ACTIVITY: Among the records below, find the line that has "DFT (r2SCAN) gives Sn2Si2CGe3"; from there, give the lines again exactly, and stop after the line that has "PET-OMat-S (machine-learned potential) predicts that CeCo2Ge2".

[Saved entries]

[Start of section]

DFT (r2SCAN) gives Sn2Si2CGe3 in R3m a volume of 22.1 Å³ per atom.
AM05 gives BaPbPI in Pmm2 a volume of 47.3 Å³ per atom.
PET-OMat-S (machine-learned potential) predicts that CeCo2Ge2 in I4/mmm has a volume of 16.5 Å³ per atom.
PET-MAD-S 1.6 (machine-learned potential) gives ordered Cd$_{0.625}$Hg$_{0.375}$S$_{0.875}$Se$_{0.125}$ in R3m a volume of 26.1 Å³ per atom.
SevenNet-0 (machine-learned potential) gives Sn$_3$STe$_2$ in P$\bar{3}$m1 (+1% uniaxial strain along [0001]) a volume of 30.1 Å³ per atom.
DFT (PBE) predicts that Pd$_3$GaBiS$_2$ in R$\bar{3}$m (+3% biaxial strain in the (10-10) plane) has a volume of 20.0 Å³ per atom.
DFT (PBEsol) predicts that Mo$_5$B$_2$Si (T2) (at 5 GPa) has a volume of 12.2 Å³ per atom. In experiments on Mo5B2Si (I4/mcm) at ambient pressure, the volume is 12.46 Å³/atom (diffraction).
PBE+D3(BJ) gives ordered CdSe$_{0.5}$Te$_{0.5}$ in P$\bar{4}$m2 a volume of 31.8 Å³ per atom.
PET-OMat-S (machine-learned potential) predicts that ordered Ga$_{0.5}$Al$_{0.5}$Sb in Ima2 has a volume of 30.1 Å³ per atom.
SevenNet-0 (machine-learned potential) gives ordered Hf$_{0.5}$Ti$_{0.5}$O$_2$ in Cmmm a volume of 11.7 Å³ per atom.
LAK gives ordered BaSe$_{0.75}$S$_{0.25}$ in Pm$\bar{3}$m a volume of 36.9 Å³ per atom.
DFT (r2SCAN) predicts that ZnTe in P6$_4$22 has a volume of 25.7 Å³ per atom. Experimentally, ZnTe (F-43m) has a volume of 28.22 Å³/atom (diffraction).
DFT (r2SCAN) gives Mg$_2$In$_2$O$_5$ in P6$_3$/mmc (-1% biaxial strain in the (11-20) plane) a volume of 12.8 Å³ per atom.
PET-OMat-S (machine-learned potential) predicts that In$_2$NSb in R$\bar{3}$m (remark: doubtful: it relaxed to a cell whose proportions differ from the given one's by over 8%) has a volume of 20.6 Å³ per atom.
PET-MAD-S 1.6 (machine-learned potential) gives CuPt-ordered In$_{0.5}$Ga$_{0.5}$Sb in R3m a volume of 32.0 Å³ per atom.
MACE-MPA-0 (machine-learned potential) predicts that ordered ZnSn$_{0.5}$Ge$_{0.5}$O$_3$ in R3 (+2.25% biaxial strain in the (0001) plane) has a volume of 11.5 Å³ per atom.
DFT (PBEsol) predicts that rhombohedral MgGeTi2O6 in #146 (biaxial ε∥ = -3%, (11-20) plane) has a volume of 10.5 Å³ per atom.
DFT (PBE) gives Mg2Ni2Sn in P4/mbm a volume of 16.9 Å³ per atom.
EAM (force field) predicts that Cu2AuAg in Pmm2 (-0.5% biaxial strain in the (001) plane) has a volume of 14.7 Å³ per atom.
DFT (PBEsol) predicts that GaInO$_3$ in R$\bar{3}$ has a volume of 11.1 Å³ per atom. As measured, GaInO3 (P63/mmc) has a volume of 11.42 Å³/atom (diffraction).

[End of section]
[Start of section]

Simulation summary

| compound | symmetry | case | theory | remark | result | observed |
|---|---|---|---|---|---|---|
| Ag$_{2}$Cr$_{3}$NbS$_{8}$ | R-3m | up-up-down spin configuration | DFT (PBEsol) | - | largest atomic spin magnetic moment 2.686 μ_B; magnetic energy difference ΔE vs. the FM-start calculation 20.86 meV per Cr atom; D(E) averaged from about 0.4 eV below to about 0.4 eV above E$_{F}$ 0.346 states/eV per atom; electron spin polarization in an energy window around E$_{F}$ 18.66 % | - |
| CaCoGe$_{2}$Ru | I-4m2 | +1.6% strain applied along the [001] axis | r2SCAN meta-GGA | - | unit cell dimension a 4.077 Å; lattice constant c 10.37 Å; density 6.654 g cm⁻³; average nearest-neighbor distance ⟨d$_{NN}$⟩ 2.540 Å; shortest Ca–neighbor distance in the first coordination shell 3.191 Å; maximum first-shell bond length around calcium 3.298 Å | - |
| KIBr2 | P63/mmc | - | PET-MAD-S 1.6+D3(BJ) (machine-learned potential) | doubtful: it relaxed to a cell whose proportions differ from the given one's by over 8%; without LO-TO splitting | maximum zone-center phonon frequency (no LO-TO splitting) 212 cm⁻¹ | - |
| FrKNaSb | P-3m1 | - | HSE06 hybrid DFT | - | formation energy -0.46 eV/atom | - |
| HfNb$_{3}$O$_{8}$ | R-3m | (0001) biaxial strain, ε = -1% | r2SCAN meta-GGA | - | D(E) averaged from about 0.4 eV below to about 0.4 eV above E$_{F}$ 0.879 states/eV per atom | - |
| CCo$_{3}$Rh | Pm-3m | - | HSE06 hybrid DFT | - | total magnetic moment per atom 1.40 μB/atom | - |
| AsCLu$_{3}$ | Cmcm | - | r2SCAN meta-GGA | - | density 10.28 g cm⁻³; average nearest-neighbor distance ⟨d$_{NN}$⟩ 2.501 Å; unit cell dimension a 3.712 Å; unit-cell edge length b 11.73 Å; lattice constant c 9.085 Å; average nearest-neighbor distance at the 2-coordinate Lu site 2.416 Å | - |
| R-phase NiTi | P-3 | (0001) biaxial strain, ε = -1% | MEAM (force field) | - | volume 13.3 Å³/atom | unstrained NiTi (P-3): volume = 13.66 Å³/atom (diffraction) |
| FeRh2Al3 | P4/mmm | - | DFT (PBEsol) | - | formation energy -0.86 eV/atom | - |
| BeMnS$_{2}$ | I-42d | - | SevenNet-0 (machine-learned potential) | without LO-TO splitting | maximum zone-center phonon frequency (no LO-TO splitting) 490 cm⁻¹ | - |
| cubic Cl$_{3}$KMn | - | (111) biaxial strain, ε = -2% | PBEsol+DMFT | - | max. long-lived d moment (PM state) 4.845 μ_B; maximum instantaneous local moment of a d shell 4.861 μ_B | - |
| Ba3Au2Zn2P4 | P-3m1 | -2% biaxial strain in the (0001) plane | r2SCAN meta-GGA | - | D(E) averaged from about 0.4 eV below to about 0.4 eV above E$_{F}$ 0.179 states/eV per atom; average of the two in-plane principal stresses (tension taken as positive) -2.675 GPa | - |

[End of section]
[Start of section]

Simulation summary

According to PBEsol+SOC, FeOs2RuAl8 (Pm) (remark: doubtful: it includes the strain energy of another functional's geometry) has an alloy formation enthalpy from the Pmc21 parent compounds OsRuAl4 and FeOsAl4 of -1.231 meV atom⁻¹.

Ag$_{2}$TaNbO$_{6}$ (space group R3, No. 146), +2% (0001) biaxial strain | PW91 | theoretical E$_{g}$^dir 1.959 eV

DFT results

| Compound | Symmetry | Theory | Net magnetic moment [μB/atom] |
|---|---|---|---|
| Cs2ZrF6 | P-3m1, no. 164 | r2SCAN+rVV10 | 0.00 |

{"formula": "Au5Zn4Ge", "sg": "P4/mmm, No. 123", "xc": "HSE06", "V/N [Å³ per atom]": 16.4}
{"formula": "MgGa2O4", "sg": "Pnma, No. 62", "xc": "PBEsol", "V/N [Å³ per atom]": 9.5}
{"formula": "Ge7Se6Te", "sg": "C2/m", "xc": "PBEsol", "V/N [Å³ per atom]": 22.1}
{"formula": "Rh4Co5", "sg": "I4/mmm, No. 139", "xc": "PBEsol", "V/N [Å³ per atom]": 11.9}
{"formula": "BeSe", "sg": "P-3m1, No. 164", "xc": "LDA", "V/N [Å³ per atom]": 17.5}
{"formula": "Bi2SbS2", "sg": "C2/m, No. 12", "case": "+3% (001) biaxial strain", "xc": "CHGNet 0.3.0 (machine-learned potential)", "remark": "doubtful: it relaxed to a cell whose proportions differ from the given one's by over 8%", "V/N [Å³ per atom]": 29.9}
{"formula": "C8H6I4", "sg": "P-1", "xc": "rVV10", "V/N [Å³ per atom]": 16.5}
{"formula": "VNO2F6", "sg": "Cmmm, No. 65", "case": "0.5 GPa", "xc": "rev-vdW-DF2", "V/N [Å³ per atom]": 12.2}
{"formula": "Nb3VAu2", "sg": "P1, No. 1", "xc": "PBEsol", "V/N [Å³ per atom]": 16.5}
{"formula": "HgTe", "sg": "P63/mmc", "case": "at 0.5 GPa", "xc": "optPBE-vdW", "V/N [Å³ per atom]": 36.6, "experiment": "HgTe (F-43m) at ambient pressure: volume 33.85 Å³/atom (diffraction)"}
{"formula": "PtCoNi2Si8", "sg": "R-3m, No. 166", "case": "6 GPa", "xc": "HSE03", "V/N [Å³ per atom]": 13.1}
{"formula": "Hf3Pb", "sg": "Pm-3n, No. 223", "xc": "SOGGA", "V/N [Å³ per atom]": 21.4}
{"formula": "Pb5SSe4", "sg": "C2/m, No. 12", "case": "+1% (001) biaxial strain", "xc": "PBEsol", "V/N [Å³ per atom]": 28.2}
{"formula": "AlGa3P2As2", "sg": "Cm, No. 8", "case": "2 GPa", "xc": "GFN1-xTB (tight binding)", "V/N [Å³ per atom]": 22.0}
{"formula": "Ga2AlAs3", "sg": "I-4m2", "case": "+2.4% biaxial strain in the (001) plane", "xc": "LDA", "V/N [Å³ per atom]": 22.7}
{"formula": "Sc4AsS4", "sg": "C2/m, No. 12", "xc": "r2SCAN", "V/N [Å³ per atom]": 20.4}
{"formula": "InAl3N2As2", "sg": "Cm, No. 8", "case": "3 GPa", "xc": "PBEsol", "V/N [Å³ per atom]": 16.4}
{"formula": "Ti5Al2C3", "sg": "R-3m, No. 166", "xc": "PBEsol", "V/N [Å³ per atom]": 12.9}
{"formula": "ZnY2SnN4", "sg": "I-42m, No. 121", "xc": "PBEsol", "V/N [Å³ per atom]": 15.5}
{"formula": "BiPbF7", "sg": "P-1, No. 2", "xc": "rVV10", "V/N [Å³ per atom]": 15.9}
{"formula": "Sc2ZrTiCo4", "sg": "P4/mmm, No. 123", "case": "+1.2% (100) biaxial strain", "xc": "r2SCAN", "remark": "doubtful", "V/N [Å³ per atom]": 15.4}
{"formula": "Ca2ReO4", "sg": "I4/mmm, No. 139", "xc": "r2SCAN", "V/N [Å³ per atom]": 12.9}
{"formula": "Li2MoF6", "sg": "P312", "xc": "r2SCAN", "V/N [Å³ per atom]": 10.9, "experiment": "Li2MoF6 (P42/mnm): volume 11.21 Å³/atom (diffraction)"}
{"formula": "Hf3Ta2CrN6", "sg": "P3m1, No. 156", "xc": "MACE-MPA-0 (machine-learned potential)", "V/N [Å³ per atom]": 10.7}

[End of section]

REPLY:
DFT (r2SCAN) gives Sn2Si2CGe3 in R3m a volume of 22.1 Å³ per atom.
AM05 gives BaPbPI in Pmm2 a volume of 47.3 Å³ per atom.
PET-OMat-S (machine-learned potential) predicts that CeCo2Ge2 in I4/mmm has a volume of 16.5 Å³ per atom.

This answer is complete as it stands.